Please reproduce exactly the line that contains "0.393 states/eV per atom" and every line after it through the end of the records below, adding nothing else.

(Material provided)

DFT results

| Compound | Symmetry | Functional | Density of states within about 0.2 eV of the Fermi level [states/eV per atom] | Mean Fermi velocity [10⁵ m/s] |
|---|---|---|---|---|
| cubic NiTaSi | #216 | GGA-PBE | 0.711 | 3.896 |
DFT results

When sodium indium gallium hydride (Na2InGaH4) in Amm2, #38 is calculated with HISS, the calculated smallest direct gap is 1.724 eV. We ran M08-HX on Hg4SSeTe2 in P3m1, #156 and found that its calculated smallest direct gap is 1.844 eV. When calcium lanthanum selenide (CaLa2Se4) in Fd-3m, #227 is calculated with MN15, the calculated smallest direct gap is 4.264 eV. We ran r2SCANh on yttrium scandium aluminum nitride (YSc5AlN7) in R3m, #160 (-2% uniaxial strain along [1-100]) and found that its calculated smallest direct gap is 1.890 eV, its energy relative to the unstrained cell is 5.369 meV/atom and its uniaxial stress, positive in tension is -7.687 GPa. In experiments on unstrained GaPO4 (P3121), the band gap is 7.1 eV. We ran DSH on GaPO4 in I-4, #82 (+1% uniaxial strain along [110]) and found that its calculated smallest direct gap is 10.01 eV. We ran HSE06 on beryllium mercury zinc selenide (BeHg2Zn2Se5) in I-4m2, #119 (+1.2% uniaxial strain along [100]) and found that its calculated smallest direct gap is 1.316 eV, its energy relative to the unstrained cell is 0.729 meV/atom and its uniaxial stress, positive in tension is 0.805 GPa. When AgNCO in Cmcm, #63 (+2% biaxial strain in the (100) plane) is calculated with optB88-vdW, the calculated smallest direct gap is 2.047 eV. We ran r2SCAN+D4 on Zn2InGa3O8 in R-3m and found that its calculated smallest direct gap is 2.784 eV. We ran r²SCAN on SrSc2TiO6 in P-3m1 (on the lattice of SrSc2HfO6) and found that its calculated smallest direct gap is 2.229 eV. We ran HISS on Ga7P3As2Sb2 in R3m, #160 (+3.6% shear strain between [11-20] and [0001]) and found that its calculated smallest direct gap is 0.680 eV, its energy relative to the unstrained cell is 4.242 meV/atom and its shear stress is 1.639 GPa. As measured, CdP2 (P43212) has a band gap of 2.02 eV (single crystal, 293 K). We ran HSE06 on cadmium phosphide (CdP2) in Pna21, #33 and found that its calculated smallest direct gap is 2.475 eV. When InAl4P5 in R3m (at 1.5 GPa) is calculated with r2SCAN+D3(BJ), the calculated smallest direct gap is 2.544 eV. When Ge2SeTe in R3m (+3% uniaxial strain along [1-100], other dimensions held) is calculated with HSE06, the calculated smallest direct gap is 1.481 eV. When rubidium beryllium oxide (Rb2BeO2) in I4/mmm, #139 is calculated with r²SCAN, the calculated smallest direct gap is 3.212 eV. Experiment gives SiC (3C, F-43m) a smallest direct gap of 6.0 eV (298 K). When 21R-SiC is calculated with HISS, the calculated smallest direct gap is 4.561 eV. When yttrium gallium aluminum nitride (YGa2AlN4) in I-4, #82 (on the lattice of ScGa2AlN4) is calculated with DD-RSH-CAM, the calculated smallest direct gap is 4.652 eV.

- LiGeCl3 (space group R-3), gap: HSE06, wavelength: 589, thickness: 500: r2SCAN with independent particles and HSE06's gap IPA optical dielectric constant 3.24
- Sn2RbF5 (space group Imm2): an independent-particle absorption spectrum (r2SCAN+rVV10, shifted to HSE06's gap) IPA optical dielectric constant 3.22, polarization-dependent absorption edge shift 0.09 eV, theoretical optical absorption edge minus bandgap 0.06 eV
- Ti12Hg7Sr5O36 (space group P-1): r2SCAN with independent particles and HSE06's gap IPA optical dielectric constant 5.90, Abbe number Vd 13.8, polarization-dependent absorption edge shift 0.05 eV, linear absorption coefficient at a wavelength of 589 nm 0.00 per μm
- defect stannite cadmium indium telluride: r2SCAN+rVV10 with independent particles and r2SCAN+rVV10's gap IPA optical dielectric constant 9.15, polarization-dependent absorption edge shift 0.22 eV
- MgTe2O5 (space group Pbcn): r2SCAN with independent particles and HSE06's gap IPA optical dielectric constant 4.21, Abbe number Vd 20.0, polarization-dependent absorption edge shift 0.24 eV, linear absorption coefficient at a wavelength of 589 nm 0.00 per μm
- RbAg2HS2 (space group I4mm): r2SCAN with independent particles and r2SCAN's gap IPA optical dielectric constant 5.61, polarization-dependent absorption edge shift 0.04 eV
- ordered Sr0.5Ca0.5SiN2 (space group I-4), gap: HSE06, wavelength: 589, thickness: 500: r2SCAN with independent particles and HSE06's gap IPA optical dielectric constant 4.38
- Cd(HCO2)(OH) (space group Pmn21), gap: HSE06, wavelength: 589, thickness: 500: r2SCAN with independent particles and HSE06's gap IPA optical dielectric constant 2.86
- SiP2OF2 (space group P1): r2SCAN+rVV10 with independent particles and HSE06's gap IPA optical dielectric constant 5.38, polarization-dependent absorption edge shift 1.70 eV, theoretical maximum solar cell efficiency for a film 500 nm thick 31.2 %, linear absorption coefficient at a wavelength of 589 nm 1.61 per μm
- WMoSe4 (space group Pmma): r2SCAN+D4 with independent particles and r2SCAN+D4's gap IPA optical dielectric constant 13.23, polarization-dependent absorption edge shift 0.84 eV
- LiBeP (space group P4/nmm): r2SCAN+rVV10 with independent particles and HSE06's gap IPA optical dielectric constant 7.89, polarization-dependent absorption edge shift 0.19 eV, linear absorption coefficient at a wavelength of 589 nm 0.00 per μm
- GaTeCl (space group Pnnm): an independent-particle absorption spectrum (r2SCAN+D4, shifted to HSE06's gap) IPA optical dielectric constant 5.77, polarization-dependent absorption edge shift 0.21 eV, theoretical optical absorption edge minus bandgap 0.13 eV
- LiTaMoO6 (space group P-421m): r2SCAN with independent particles and G0W0's gap IPA optical dielectric constant 4.84, Abbe number Vd 24.4, polarization-dependent absorption edge shift 0.01 eV, linear absorption coefficient at a wavelength of 285 nm 0.15 per μm
- SrLi4P2 (space group R-3m): r2SCAN+rVV10 with independent particles and r2SCAN+rVV10's gap IPA optical dielectric constant 7.14, polarization-dependent absorption edge shift 0.01 eV
- barium metaantimonate (BaSb2O6) (space group P-31m): an independent-particle absorption spectrum (r2SCAN, shifted to HSE06's gap) IPA optical dielectric constant 3.19, Abbe number Vd 44.7, polarization-dependent absorption edge shift 0.02 eV, theoretical optical absorption edge minus bandgap 0.53 eV
- dicalcium nitride hydride (Ca2NH) (space group R-3m), gap: HSE06, wavelength: 589, thickness: 500: r2SCAN with independent particles and HSE06's gap IPA optical dielectric constant 4.64
- Hg6(PF6)Te4F3 (space group R3): r2SCAN with independent particles and HSE06's gap IPA optical dielectric constant 4.00, Abbe number Vd 11.0, polarization-dependent absorption edge shift 0.02 eV, linear absorption coefficient at a wavelength of 589 nm 0.00 per μm
- Cs2VOF5 (space group I4mm), gap: HSE06, wavelength: 589, thickness: 500: PBEsol with independent particles and HSE06's gap IPA optical dielectric constant 2.67
- SnRbF3 (space group Pmmn): an independent-particle absorption spectrum (r2SCAN+rVV10, shifted to HSE06's gap) IPA optical dielectric constant 2.69, polarization-dependent absorption edge shift 0.87 eV, theoretical optical absorption edge minus bandgap 0.18 eV
- γ-GaSe (space group R3m): r2SCAN+rVV10 with independent particles and HSE06's gap IPA optical dielectric constant 7.16, polarization-dependent absorption edge shift 1.27 eV, theoretical maximum solar cell efficiency for a film 500 nm thick 17.9 %, linear absorption coefficient at a wavelength of 589 nm 1.01 per μm; vs experimental value: GaSe (phase not stated): electronic permittivity = 7 (single crystal, optical dielectric constant)
- GeWO4 (space group P2/c): an independent-particle absorption spectrum (r2SCAN+D4, shifted to HSE06's gap) IPA optical dielectric constant 5.10, Abbe number Vd 14.4, polarization-dependent absorption edge shift 0.26 eV, linear absorption coefficient at a wavelength of 350 nm 6.65 per μm, theoretical optical absorption edge minus bandgap 0.11 eV
- Rb2VOF5 (space group I4mm): an independent-particle absorption spectrum (r2SCAN, shifted to HSE06's gap) IPA optical dielectric constant 2.50, Abbe number Vd 36.7, theoretical optical absorption edge minus bandgap 0.63 eV
- Rb2CuVS4 (space group Fddd): an independent-particle absorption spectrum (r2SCAN+rVV10, shifted to HSE06's gap) IPA optical dielectric constant 5.29, long-wavelength birefringence in the independent-particle approximation 0.249, n(0) (IPA) 2.30, polarization-dependent absorption edge shift 0.09 eV, theoretical optical absorption edge minus bandgap 0.33 eV
- GaO (space group Cmc21): r2SCAN+rVV10 with independent particles and HSE06's gap IPA optical dielectric constant 3.83, Abbe number Vd 15.3, polarization-dependent absorption edge shift 1.47 eV, theoretical maximum solar cell efficiency for a film 500 nm thick 4.7 %, linear absorption coefficient at a wavelength of 589 nm 0.00 per μm
- strontium monotelluride (SrTe) (space group P63/mmc): r2SCAN with independent particles and HSE06's gap IPA optical dielectric constant 5.27, Abbe number Vd 10.3, polarization-dependent absorption edge shift 0.04 eV, theoretical maximum solar cell efficiency for a film 500 nm thick 2.7 %, linear absorption coefficient at a wavelength of 589 nm 0.00 per μm
- Cs2AuSb (space group Cmcm): r2SCAN+rVV10 with independent particles and r2SCAN+rVV10's gap IPA optical dielectric constant 7.68, polarization-dependent absorption edge shift 0.14 eV
- CuKCO3 (space group P21/m): r2SCAN+rVV10 with independent particles and HSE06's gap IPA optical dielectric constant 3.19, Abbe number Vd 19.6, polarization-dependent absorption edge shift 1.01 eV, linear absorption coefficient at a wavelength of 589 nm 0.00 per μm
- Be10P2Se7 (space group I-4m2): an independent-particle absorption spectrum (r2SCAN+rVV10, shifted to HSE06's gap) IPA optical dielectric constant 6.32, long-wavelength birefringence in the independent-particle approximation 0.025, n(0) (IPA) 2.51, polarization-dependent absorption edge shift 2.26 eV, theoretical optical absorption edge minus bandgap 1.00 eV
- PbNaSeBr (space group P4/nmm), gap: HSE06, wavelength: 589, thickness: 500: r2SCAN with independent particles and HSE06's gap IPA optical dielectric constant 8.30
- Zn2CuCa2P3 (space group P63/mmc): r2SCAN+rVV10 with independent particles and HSE06's gap IPA optical dielectric constant 9.64, polarization-dependent absorption edge shift 0.49 eV, linear absorption coefficient at a wavelength of 589 nm 0.38 per μm
- TlAuC4N4 (space group C2/m), gap: HSE06, wavelength: 589, thickness: 500: r2SCAN with independent particles and HSE06's gap IPA optical dielectric constant 3.08
- Mo3Zn2O8 (space group P213): r2SCAN with independent particles and HSE06's gap IPA optical dielectric constant 7.23, polarization-dependent absorption edge shift 0.00 eV, theoretical maximum solar cell efficiency for a film 500 nm thick 15.8 %, linear absorption coefficient at a wavelength of 589 nm 0.00 per μm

[GGA-PBEsol] NbZrCN (#123): density of states within about 0.2 eV of the Fermi level = 0.368 states/eV per atom, mean Fermi velocity = 7.825 10⁵ m/s
[SevenNet-0 (machine-learned potential)] Cu3Pt2 (#164): lowest optical phonon at the zone centre (negative if imaginary) = 74.58 cm⁻¹
[GGA-PBEsol] manganese aluminium boride MAB phase: formation energy = -0.53 eV per atom
[RPBE] Zn2SSe (P-4m2): shear modulus (Hill average) = 24.23 GPa, Young's modulus (Hill average) = 63.89 GPa, elastic constant C11 = 101.4 GPa, elastic constant C12 = 29.54 GPa, elastic constant C13 = 48.08 GPa
[PBEsol+D3] ZnMgO2 (#156): lowest optical phonon at the zone centre (negative if imaginary) = 129.0 cm⁻¹
[r2SCAN meta-GGA] beta-tin Si (I41/amd): volume = 15.3 Å³ per atom; vs measured: Si (Fd-3m): volume = 20.02 Å³/atom (diffraction)
[SevenNet-0 (machine-learned potential)] PbLu3S4 (#221): longitudinal speed of sound in a polycrystal = 3.327 km/s, transverse speed of sound in a polycrystal = 1.385 km/s, elastic Debye temperature = 167.7 K
[optB88-vdW] TiZrN2I2 (#25), uniaxially strained by -0.8% along [100]: volume = 22.9 Å³ per atom
[TPSS] BiAsS3, free-standing 2D crystal, using the BiSbS3 cell parameters: ionization energy = 6.02 eV
[GGA-PBEsol] zinc monosulfide (#156), (0001) biaxial strain, ε = -1%: theoretical smallest direct gap = 2.122 eV; vs measured: unstrained ZnS (β, F-43m): band gap = 3.6 eV (0 K)
[GGA-PBE] PtPdGeSi (#6), external pressure of 5 GPa: theoretical band gap = 0.00 eV
[PET-OMat-S (machine-learned potential)] AlBNAs (#160), (10-10) biaxial strain, ε = -1.5%: energy relative to the unstrained cell = 5.950 meV/atom, mean in-plane stress, positive in tension = -5.286 GPa
[PET-OMat-S (machine-learned potential)] Ce3In (Pm-3m): volume = 28.3 Å³ per atom
[WC] SmCo2Al3 (P6/mmm), +0.5% biaxial strain in the (0001) plane: largest spin moment on one atom = 5.532 μB
[PBE+D3(BJ)] In2Sb2SeTe5 (#6): formation energy = -0.22 eV per atom
[HSE06@PBE] Y2GeSnO7 (#8), (010) biaxial strain, ε = -2.25%: theoretical band gap = 5.11 eV
[r2SCAN meta-GGA] Fe4GeSi3 (#146): density of states at the Fermi level = 0.681 states/eV per atom, spin polarisation near the Fermi level = -68.96 %, largest spin moment on one atom = 1.332 μB
[GGA-PBE] Al2In4N3P3 (#8): formation energy = -0.17 eV per atom
[vdW-DF-C09] GaBNP (#156), external pressure of 6 GPa: theoretical band gap = 0.00 eV
[GGA-PBEsol] CaCu5-type LaCo5 (P6/mmm): magnetic moment = 1.18 μB per atom; vs measured: saturation moment per atom = 1.18 μB (CaCu5 type, 4.2 K)
[GGA-PBEsol] HfNbN2 (C2): formation energy = -1.62 eV per atom
[r2SCAN meta-GGA] NiPd3FeMn3 (#44), +3% strain along the [100] axis, no transverse cell relaxation (remark: not the ground state): magnetic moment = 2.16 μB per atom
[PET-OMat-S (machine-learned potential)] β-moly disilicide (#180), (0001) biaxial strain, ε = +1%: lowest optical phonon at the zone centre (negative if imaginary) = 176.9 cm⁻¹
[EAM (force field)] L10 FeNi (#123): elastic constant C44 = 101.8 GPa, Poisson's ratio (Hill average) = 0.331, longitudinal speed of sound in a polycrystal = 4.993 km/s, transverse speed of sound in a polycrystal = 2.510 km/s, elastic Debye temperature = 373.1 K; vs measured: FeNi (alloy, Fm-3m): Debye temperature = 419 K (from elastic constants, from low-temperature single-crystal elastic constants)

First-principles data

## NbRuSi (space group P-6m2), +2% biaxial strain in the (10-10) plane
DFT (PBEsol) results
density of states within about 0.2 eV of the Fermi level: 0.548 states/eV per atom
mean Fermi velocity: 5.126 10⁵ m/s
energy relative to the unstrained cell: 13.54 meV/atom
mean in-plane stress, positive in tension: 7.188 GPa

## Ba2CrTeO6 (space group Fm-3m)
PBEsol+SOC results
density of states within about 0.2 eV of the Fermi level: 0.191 states/eV per atom
largest spin moment on one atom: 3.003 μB
largest orbital moment on one atom, in size: 0.044 μB

## Pb3Zn2SeTe4 (space group R3m)
HSE06 hybrid DFT results
density of states within about 0.2 eV of the Fermi level: 0.042 states/eV per atom

## Sc3NiGa2Al3 (space group P-62m)
AM05 results
density of states within about 0.2 eV of the Fermi level: 0.309 states/eV per atom

## Nb2Fe (space group I4/mcm)
WC results
density of states within about 0.2 eV of the Fermi level: 1.078 states/eV per atom

## orthorhombic NbWAl (space group No. 74)
DFT (PBEsol) results
density of states within about 0.2 eV of the Fermi level: 0.645 states/eV per atom
shear modulus (Hill average): 87.99 GPa
Young's modulus (Hill average): 230.7 GPa
Poisson's ratio (Hill average): 0.311
longitudinal speed of sound in a polycrystal: 5.573 km/s
transverse speed of sound in a polycrystal: 2.919 km/s

## K2NiF4-type Sr₂VO₄, ε_biax = +3% in the (001) plane, all other strains zero
r2SCAN meta-GGA results
density of states within about 0.2 eV of the Fermi level: 0.425 states/eV per atom
spin polarisation near the Fermi level: 99.91 %
largest spin moment on one atom: 0.889 μB
energy relative to the unstrained cell: 22.95 meV/atom
mean in-plane stress, positive in tension: 7.896 GPa

## Cr3Si-type Nb₃Si
mBEEF results
density of states within about 0.2 eV of the Fermi level: 1.260 states/eV per atom

## rhombohedral ordered Si₀.₅Ge₀.₁₂₅Sn₀.₃₇₅ (space group No. 160), biaxially strained by -2% in the (0001) plane
r²SCAN+SOC results
density of states within about 0.2 eV of the Fermi level: 0.187 states/eV per atom

## tetragonal BaSrPt (space group No. 107)
HSE06 hybrid DFT results
density of states within about 0.2 eV of the Fermi level: 0.451 states/eV per atom
shear modulus (Hill average): 10.77 GPa
Young's modulus (Hill average): 28.04 GPa
elastic constant C11: 62.20 GPa
elastic constant C12: 8.32 GPa
elastic constant C13: 9.83 GPa

## orthorhombic Ti₂VMoSi₄ (space group No. 25)
r2SCAN meta-GGA results
density of states within about 0.2 eV of the Fermi level: 0.536 states/eV per atom

## orthorhombic NbCuNi₆ (space group No. 65), at a pressure of 8 GPa
DFT (PBEsol) results
density of states within about 0.2 eV of the Fermi level: 1.027 states/eV per atom

## cubic HfCo₃ (space group No. 221), same cell size and shape as HfIr₃
r2SCAN meta-GGA results
density of states within about 0.2 eV of the Fermi level: 0.762 states/eV per atom
mean Fermi velocity: 2.240 10⁵ m/s
spin polarisation near the Fermi level: -28.60 %
largest spin moment on one atom: 1.306 μB

## MnP-type palladium monosilicide, ε_biax = -3% in the (001) plane, all other strains zero
TM results
density of states within about 0.2 eV of the Fermi level: 0.289 states/eV per atom
energy relative to the unstrained cell: 33.79 meV/atom
mean in-plane stress, positive in tension: -13.36 GPa

## orthorhombic TaW₃Ru₂ (space group No. 35)
HISS results
density of states within about 0.2 eV of the Fermi level: 0.590 states/eV per atom

## orthorhombic CaPtPb₂O₆ (space group No. 65), uniaxial [100] strain of +4.5%, laterally clamped
DFT (PBEsol) results
remark: doubtful: the average over energy may be far from the value at the Fermi level itself, and can even change the other way
density of states within about 0.2 eV of the Fermi level: 0.346 states/eV per atom

## tetragonal CaRhSiN (space group No. 129)
HSE06 hybrid DFT results
density of states within about 0.2 eV of the Fermi level: 0.122 states/eV per atom

## hexagonal SrPt₃In₂ (space group No. 191), same cell size and shape as SrPt₃Al₂
mBEEF results
remark: doubtful
density of states within about 0.2 eV of the Fermi level: 0.270 states/eV per atom

## MgSnNi2 (space group Fm-3m)
DFT (PBEsol) results
density of states within about 0.2 eV of the Fermi level: 0.498 states/eV per atom
mean Fermi velocity: 6.482 10⁵ m/s
Drude plasma energy (mean over directions): 6.488 eV
resistivity times mean free path, ρλ (mean over directions): 8.122 10⁻¹⁶ Ω m²

## cubic Pd₂AgZn (space group No. 225), at a pressure of 16 GPa
DFT (PBEsol) results
density of states within about 0.2 eV of the Fermi level: 0.171 states/eV per atom
mean Fermi velocity: 10.23 10⁵ m/s

## tetragonal Hf₂Au₃Zn (space group No. 99)
r2SCAN meta-GGA results
density of states within about 0.2 eV of the Fermi level: 0.699 states/eV per atom
Drude plasma energy (mean over directions): 3.817 eV
Drude plasma energy (in the basal plane): 4.019 eV
Drude plasma energy (along c): 3.379 eV
resistivity times mean free path, ρλ (mean over directions): 13.66 10⁻¹⁶ Ω m²
resistivity times mean free path, ρλ (in the basal plane): 12.19 10⁻¹⁶ Ω m²

## tetragonal lutetium nickel borocarbide (LuNi₂B₂C) (space group No. 139), +1% axial strain in the [001] direction
SCAN+rVV10 results
density of states within about 0.2 eV of the Fermi level: 0.488 states/eV per atom
energy relative to the unstrained cell: 0.976 meV/atom
uniaxial stress, positive in tension: 3.219 GPa

## MgNi2Al (space group P4/mmm), +0.75% uniaxial strain along [110]
AM05 results
density of states within about 0.2 eV of the Fermi level: 0.534 states/eV per atom
mean Fermi velocity: 4.960 10⁵ m/s
energy relative to the unstrained cell: 0.171 meV/atom
uniaxial stress, positive in tension: 1.096 GPa

## rhombohedral barium digermanide (BaGe₂) (space group No. 166), same cell size and shape as SrGe₂
DFT (PBEsol) results
density of states within about 0.2 eV of the Fermi level: 0.253 states/eV per atom
mean Fermi velocity: 3.935 10⁵ m/s
Drude plasma energy (along c): 2.186 eV
resistivity times mean free path, ρλ (along c): 50.53 10⁻¹⁶ Ω m²

## hexagonal LuCuAl (space group No. 194)
r²SCAN+SOC results
density of states within about 0.2 eV of the Fermi level: 0.494 states/eV per atom

## rhombohedral Ni₄Ag (space group No. 166)
HSE06 hybrid DFT results
density of states within about 0.2 eV of the Fermi level: 0.285 states/eV per atom
spin polarisation near the Fermi level: -20.89 %
largest spin moment on one atom: 1.088 μB

## rhombohedral Zr₂Mo₃Ir (space group No. 166), shear strain of +3% between the [11-20] and [1-100] directions
DFT (PBEsol) results
density of states within about 0.2 eV of the Fermi level: 0.764 states/eV per atom
energy relative to the unstrained cell: 3.400 meV/atom
shear stress: 2.050 GPa

## tetragonal CdSb₂ (space group No. 98)
optB86b-vdW results
density of states within about 0.2 eV of the Fermi level: 0.145 states/eV per atom

## monoclinic PtAu₃ (space group No. 12), ε_biax = +2.4% in the (001) plane, all other strains zero
optB88-vdW results
remark: doubtful: the average over energy may be far from the value at the Fermi level itself, and can even change the other way
density of states within about 0.2 eV of the Fermi level: 0.398 states/eV per atom

## cubic ScPtPdIn (space group No. 216), ε_biax = -3.6% in the (111) plane, all other strains zero
WC results
density of states within about 0.2 eV of the Fermi level: 0.456 states/eV per atom
mean Fermi velocity: 6.652 10⁵ m/s

## orthorhombic Zr₂Co₂Ag (space group No. 71)
optB88-vdW+SOC results
density of states within about 0.2 eV of the Fermi level: 0.864 states/eV per atom
largest spin moment on one atom: 0.378 μB
largest orbital moment on one atom, in size: 0.032 μB

## IrCd2 (space group Fm-3m)
DFT-LDA results
density of states within about 0.2 eV of the Fermi level: 0.393 states/eV per atom
mean Fermi velocity: 6.452 10⁵ m/s
shear modulus (Hill average): 24.67 GPa
Young's modulus (Hill average): 69.49 GPa
elastic constant C11: 160.1 GPa
elastic constant C12: 110.2 GPa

(End Material provided)

▶ **Task solution**
density of states within about 0.2 eV of the Fermi level: 0.393 states/eV per atom
mean Fermi velocity: 6.452 10⁵ m/s
shear modulus (Hill average): 24.67 GPa
Young's modulus (Hill average): 69.49 GPa
elastic constant C11: 160.1 GPa
elastic constant C12: 110.2 GPa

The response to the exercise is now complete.